Use This Interactive U.S. Planting Zone Map to Plant Perfect Crops

You wouldn't expect bananas to grow in the desert, apples to grow near the beach or peaches to grow up in the Cascade or Rocky Mountains. And that's all due to planting zones. Planting zones (which are also known as "plant hardiness zones," and "growing zones") are exactly what you'd expect, zones in which certain plants thrive the best. There are 13 different zones and each one has specific plants which do the best, taking the guess-work out of wondering if your tomatoes will survive the growing season.

Our friends over at Gilmour whipped up this Interactive U.S. Planting Zone Map for 2018, and it is a total plant lifesaver.

Simply input your zip code into the plant hardiness zone map box and figure out which zone your yard falls under. Then check out your zone below to see what plants grow the best in your garden.

Zone 1

Located in Alaska, this zone is the coldest for planting with an average minimum temperature of -60 - -50ºF. Native plants do really well in this tundra condition and annuals are a great option as well since they do not grow in the winter.

Some popular plants in this zone include: cabbage, tomatoes, chokecherry, basil, sunflowers and potatoes.

Zone 2

While this zone is getting a little warmer, most of the zone is still located in Alaska. The tundra and plains of this zone can cause some trouble with the high winds, but creative planting techniques will persevere in this zone.

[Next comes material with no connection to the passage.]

[r2SCAN + T-matrix and Boltzmann transport] monoclinic hafnium oxide (No. 14), W at the Hf position (W_Hf), charge +2, no free-carrier scattering, 1e20 defects/cm³, averaged over directions (remark: this method missed its lab check on dopants that give free carriers; the defect's scattering is probably a little low; the change in the bonds probably reaches beyond the atoms calculated; the host's anharmonic force constants fit less well than usual): lattice thermal conductivity κL at room temperature including only the force-constant perturbation of the defect = 12.0 W m⁻¹ K⁻¹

Popular plants include: carrots, juniper, onions, Brookgold plum and poppy flowers.

Zone 3

Slowly but surely we are making our way further south. This zone is found in Alaska, the northern part of the USA and high altitude areas. Native plants do great in this zone.

Popular plants include: asparagus, summer squash, cupid cherry, garlic and Virginia bluebells.

Zone 4

With an average minimum temperature of -30 - 20ºF this zone is found in the southern coastal areas of Alaska and the northern areas of the United States such as Washington and parts of Oregon.

Popular plants include: eggplant, okra, lemon balm, iris and thyme.

Zone 5

Zone five brings us to the southern coast of Alaska, the North Central United States and parts of New England. The growing season in this zone is short, however using cold frames will help this zone drastically when the cold temperatures hit.

Popular plants include: kale, spinach, honeycrisp apple, lavender, and black-eyed susan.

Zone 6

This USDA zone is one of the largest and covers most of the US. With a minimum winter temperature of -10 - 0ºF, this zone has many options to grow fruit and vegetables.

Popular plants include: bush beans, butter lettuce, tomatoes, peaches, dill and flowering fern.

Zone 7

Covering 15 states, this zone includes Oklahoma, Texas, Tennessee and parts of North Carolina and Virginia. The temperature in this zone can differ slightly due to location, so row covers can help if the early spring is colder.

Popular plants include: arugula, fuji apple, turnips, sage and peony.

Zone 8

Zone eight is one of the warmest zones in a large portion of the south. With mild winters, this zone boasts a long growing season, a plus for most gardeners.

Popular plants include: tomatoes, watermelon, meyer lemon, rosemary and phlox.

Zone 9

Considered a year-round planting zone, this zone is found in Arizona, California, Texas and Florida. The spring gardening begins earlier here and ends later in the fall.

Popular plants include: broccoli, brussels sprouts, avocado, olives, basil, mint and hydrangea.

Zone 10

This zone is small and contains southern California, southern Florida and Hawaii. The fact that this zone doesn't freeze in the winter means that planting in the winter is a breeze. However the summer heat limits which plants can survive.

Popular plants include: jicama, tomatillos, jackfruit, ginger and agave.

Zone 11

Found solely in Hawaii, this zone has zero frost days. Tropical native plants do best in this small zone.

Popular plants include: sweet peas, swiss chard, mango, chives and kangaroo palm.

Zone 12 & Zone 13

Both of these zones are not found in the continental United States, but rather Hawaii and Puerto Rico. As the warmest of the USDA hardiness zones, this zone boasts tropical and exotic fruits.

Popular plants include: tomatoes, black pepper, cilantro and musaceae.

Now that you know which zone you are located, the real question is: what are you going to plant this year?